Oliver Muszynski

17 lessons from the founder of the second fastest growing company in europe

2023-05-27

Here is a collection of 17 timeless lessons l have learned from Robert Gryn’s self published medium article, where he goes into depth about creating Codewise, the once second fastest growing company in Europe.

1. Business is a game where you are only limited by your own creativity and skills

Business is a game, the most beautiful game in the world. A game of few rules, one where you are only limited by your own creativity and skill set, and one where the competition is at the highest level. It’s the ultimate arena to prove yourself in.

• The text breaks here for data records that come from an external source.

Q: What does SevenNet-l3i5 (machine-learned potential) give for Ir<sub>3</sub>S<sub>2</sub>Te<sub>4</sub> (C2/m, #12)?
A: The Debye characteristic temperature from elastic data is 184.7 K.

Task: estimate the r²SCAN result for BaPbAl<sub>4</sub>O<sub>8</sub> (Pm, #6).
Answer: Debye characteristic temperature from elastic data 410.3 K

Q: What does GGA-PBEsol give for AgBi2S3F (P21/m)?
A: The Debye characteristic temperature from elastic data is 171.8 K.

Task: estimate the GGA-PBEsol result for LuTaO4 (C2/m).
Answer: Debye characteristic temperature from elastic data 330.6 K

Task: estimate the r²SCAN result for YTaN<sub>2</sub>O (Pmc2<sub>1</sub>, #26).
Answer: Debye characteristic temperature from elastic data 429.6 K

Q: What does PET-OMat-S (machine-learned potential) give for Fe<sub>5</sub>As<sub>4</sub> (Imm2, #44)?
A: The Debye characteristic temperature from elastic data is 382.2 K.

Task: estimate the GGA-PBEsol result for MoNiAu2 (P4mm).
Answer: Debye characteristic temperature from elastic data 272.4 K

Task: estimate the MACE-MPA-0 (machine-learned potential) result for CrIr<sub>5</sub> (Amm2, #38).
Answer: Debye characteristic temperature from elastic data 404.2 K

Task: estimate the GGA-PBEsol result for SrGaAlS<sub>4</sub> (P4/nbm, #125).
Answer: Debye characteristic temperature from elastic data 315.5 K

Task: estimate the MACE-MPA-0 (machine-learned potential) result for MnFeCu<sub>2</sub>Te<sub>4</sub> (P-42m, #111) (remark: not the ground state).
Answer: Debye characteristic temperature from elastic data 176.9 K

Q: What does EAM (force field) give for Ni<sub>3</sub>Pt<sub>3</sub>Al<sub>2</sub> (Fmmm, #69) (remark: doubtful: it relaxed to a cell whose proportions differ from the given one's by over 8%)?
A: The Debye characteristic temperature from elastic data is 280.9 K.

Task: estimate the GGA-PBEsol result for MgSc6Ir5 (Immm).
Answer: Debye characteristic temperature from elastic data 335.6 K

Task: estimate the PET-MAD-S 1.6 (machine-learned potential) result for Li<sub>3</sub>Ag<sub>2</sub>Cu (Amm2, #38).
Answer: Debye characteristic temperature from elastic data 269.3 K

Task: estimate the r²SCAN result for BaPbTiSnO6 (Pmmm).
Answer: Debye characteristic temperature from elastic data 499.4 K

Task: estimate the GGA-PBEsol result for YInSnBr6 (P312).
Answer: Debye characteristic temperature from elastic data 106.1 K

Q: What does PET-MAD-S 1.6 (machine-learned potential) give for SrAu<sub>2</sub>SnS<sub>4</sub> (I222, #23)?
A: The Debye characteristic temperature from elastic data is 114.1 K.

Q: What does GGA-PBEsol give for ordered Hg<sub>0.2</sub>Zn<sub>0.8</sub>Te (I-4m2, #119)?
A: The Debye characteristic temperature from elastic data is 200.3 K.

Task: estimate the GGA-PBEsol result for Pt<sub>3</sub>ZnSb<sub>2</sub> (Cmcm, #63).
Answer: Debye characteristic temperature from elastic data 220.0 K

Q: What does PET-MAD-S 1.6 (machine-learned potential) give for Pb4ZnSnHg2Te8 (C2/m)?
A: The Debye characteristic temperature from elastic data is 144.4 K.

Task: estimate the GGA-PBEsol result for Ti3SiO (Cmcm).
Answer: Debye characteristic temperature from elastic data 630.8 K

Q: What does HSE12s give for Li<sub>5</sub>Sc<sub>3</sub> (Cmmm, #65)?
A: The Debye characteristic temperature from elastic data is 264.7 K.

Task: estimate the GGA-PBEsol result for NbC (Amm2) (remark: doubtful: it relaxed to a cell whose proportions differ from the given one's by over 8%).
Answer: Debye characteristic temperature from elastic data 552.4 K
Measurements on NbC (NaCl type, Fm-3m) find a Debye temperature of 761 K (calorimetric).

Task: estimate the EAM (force field) result for CoPd<sub>4</sub>Pt<sub>4</sub> (Cm, #8).
Answer: Debye characteristic temperature from elastic data 287.6 K

Q: What does GGA-PBEsol give for Zr6C5O (C2/m)?
A: The Debye characteristic temperature from elastic data is 710.9 K.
Calculated properties

Crystal, Theory, Remark, Dissociation energy D_0 [eV]
gas-phase dissociation GaMe2(OCH2CF3)⁺ → GaMe2⁺ + OCH2CF3, ωB97M-V//ωB97X-D3(BJ), not checked against measurements, 1.09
DFT (r2SCAN) run on Ag2BiGaSe4 in C2/m, on the lattice of Ag2BiInSe4 finished: D(E) averaged from about 0.2 eV below to about 0.2 eV above E_F = 0.140 states/eV per atom
DFT (PBEsol) run on Mn2PbMgTe4 in R3m, #160 (remark: not the ground state) finished: largest local spin magnetic moment μ_spin = 4.428 Bohr magnetons
hybrid DFT (HSE06) run on Rh2Pd3Pt3 in C222 finished: D(E) averaged from about 0.2 eV below to about 0.2 eV above E_F = 1.078 states/eV per atom
PBEsol+D3 run on Bi2OS2 in P4/nmm, -2.25% biaxial strain in the (001) plane finished: calculated minimum direct energy gap = 0.882 eV; vs lab value: Bi2OS2 (P4/nmm): optical gap 0.99 eV (from a Tauc plot that assumes a direct transition, at an unstated temperature, by diffuse reflectance, on a powder)
hybrid DFT (HSE06) run on Bi2Al2Ca in P63/mmc, #194 finished: calculated minimum direct energy gap = 0.153 eV, shear modulus (VRH average) = 26.59 GPa, E_Hill = 66.08 GPa, stiffness matrix element C11 = 82.28 GPa, stiffness matrix element C12 = 26.00 GPa, stiffness matrix element C13 = 24.26 GPa
hybrid DFT (HSE06) run on SbGaO3 in R3m, #160, in the SbAlO3 lattice finished: mean nearest-neighbour (NN) spacing = 1.890 angstrom, mean bond length between the Ga site and its 6 nearest neighbours = 1.948 angstrom
SCAN run on WHf3O8 in P-4m2, #115 finished: D(E) averaged from about 0.4 eV below to about 0.4 eV above E_F = 0.309 states/eV per atom
SCAN run on AgBGeSe4 in I-4, #82 (remark: doubtful: it includes the strain energy of another functional's geometry) finished: formation energy per atom = -0.21 eV/atom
First-principles data

When Au (Fm-3m) is measured, the volume is 16.88 Å³/atom (293 K, diffraction). PET-OMAD-S (machine-learned potential) gives gold a volume per atom of 16.9 Å³ per atom.

DFT-LDA gives ZrCo2Si2 (space group I4/mmm, no. 139) a volume per atom of 12.9 Å³ per atom.

GGA-PBE predicts that AlBN2 (space group P-4m2, no. 115) has a volume per atom of 8.2 Å³ per atom.

DFT-LDA predicts that ordered Ta0.5Nb0.5C (space group P4/mmm, no. 123) has a volume per atom of 10.9 Å³ per atom.

Measurements on LuS (Fm-3m) find a volume of 19.21 Å³/atom (diffraction). PET-OMat-S (machine-learned potential) predicts that rock-salt LuS (space group Fm-3m) has a volume per atom of 19.4 Å³ per atom.

Experiment gives unstrained BP (F-43m) a volume of 11.77 Å³/atom (diffraction). r²SCAN gives zinc-blende boron phosphide (space group F-43m, no. 216) (ε_biax = +1.5% in the (110) plane) a volume per atom of 12.0 Å³ per atom.

LAK predicts that Zn2STe (space group P-4m2) (+1.5% biaxial strain in the (001) plane) has a volume per atom of 25.4 Å³ per atom.

In experiments on BaS (Fm-3m), the volume is 32.58 Å³/atom (diffraction). GGA-PBE predicts that rock-salt barium sulfide has a volume per atom of 33.4 Å³ per atom.

Measurements on Ag (Fm-3m) find a volume of 16.87 Å³/atom (diffraction). DFT-LDA predicts that silver has a volume per atom of 16.2 Å³ per atom.

DFT-LDA predicts that 2H-CuYO2 (space group P63/mmc, no. 194) has a volume per atom of 14.6 Å³ per atom.

PET-OMat-S (machine-learned potential) gives TiMoVC2 (space group R3m) a volume per atom of 11.2 Å³ per atom.

Measurements on CuGaO2 (R-3m) find a volume of 11.32 Å³/atom (diffraction). PET-OMAD-S (machine-learned potential) predicts that 2H-CuGaO2 (space group P63/mmc) has a volume per atom of 10.9 Å³ per atom.

PET-OMat-S (machine-learned potential) predicts that InSc2N3 (space group I4/mmm, no. 139) (ε_biax = -0.75% in the (001) plane) has a volume per atom of 12.0 Å³ per atom.

PET-OMAD-S (machine-learned potential) gives TaGeSi (space group I4mm, no. 107) a volume per atom of 15.1 Å³ per atom.

Experiment gives HfIr3 (Pm-3m) a volume of 15.13 Å³/atom (diffraction). r²SCAN predicts that HfIr3 (space group Pm-3m) has a volume per atom of 15.3 Å³ per atom.

PET-OMAD-S (machine-learned potential) predicts that CsCl-type CaPd (space group Pm-3m) has a volume per atom of 20.8 Å³ per atom.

DFT results

When an S atom (bonded to 3 O and C) of intact adsorbed MeSO3H on Ru(0001) with one hcp-bound O atom per four top-layer Ru atoms (2×2 periodicity) (θ = 0.99 nm⁻²) is calculated with r2SCAN ΔSCF on r2SCAN+rVV10 geometries (remark: its lab check passed, but had no case like this; at best metastable, as a reacted form is lower), the S 2p3/2 XPS peak position on a Fermi-referenced binding-energy scale calibrated with one measured line is 168.40 eV.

CdHg4ZnS6 (010) surface [Cm], thickness t = 18.4 Å by DFT (r2SCAN) → calculated band-gap energy 0.88 eV
zircon-type lanthanum vanadate, lanthanum-site strontium, on 1 of 6 sublattice sites by DFT (r2SCAN) → energy of substitution 4.59 eV
Mg4CuPt23Ga4 [I4/mmm] by r2SCAN-L → N(E) within ~0.4 eV of EF 0.674 states/eV per atom
MnNi5Al2 [I4/mmm] by MGGAC → net magnetization 0.70 μB/atom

Calculated properties

MgGeSn2O6 [R3] was studied in DFT (PBE) (remark: doubtful: the result may have an error that comes from the set-up or the analysis), where its d_avg (Sn site to first-shell neighbours) equals 2.105 Å.

Within r2SCAN meta-GGA, Sn2SO5 [C2/m, #12] (in the Pb2SO5 lattice) (remark: doubtful: the result may have an error that comes from the set-up or the analysis) is found to have a d_avg (Sn site to first-shell neighbours) of 2.421 Å.

tin dioxide (SnO2) [C2/m, #12] was studied in DFT (PBE), where its d_avg (Sn site to first-shell neighbours) equals 2.090 Å.

Sn2SiC [Cm, #8] was studied in r2SCAN meta-GGA, where its d_avg (Sn site to first-shell neighbours) equals 2.523 Å.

2. Money is a secondary reward of the entrepreneurial journey

As you mature and realize that money isn’t as important as you once thought, you realize that success isn’t the amount of money you make, or how famous you are, it’s the process of doing and building something that you’re passionate about — something bigger than yourself.

3. Maintain a healthy distance to money, do not allow yourself to attach to money emotionally

The scarcity mindset is particularly common in Poland. A result of its unfortunate history. Any nation that went through communism will understandably have a scarcity mindset prevalent among its general population. You cannot get very far with this mindset.

4. The road to success is a rocky and unpredictable one. Whatever the outcome may be for you it’ll be worth it.

When you are fully invested in your vision you cannot help but to grow, develop, and mature at a rate like never before. You need to remember that this is the priceless bit of the entrepreneurial journey. Money is secondary.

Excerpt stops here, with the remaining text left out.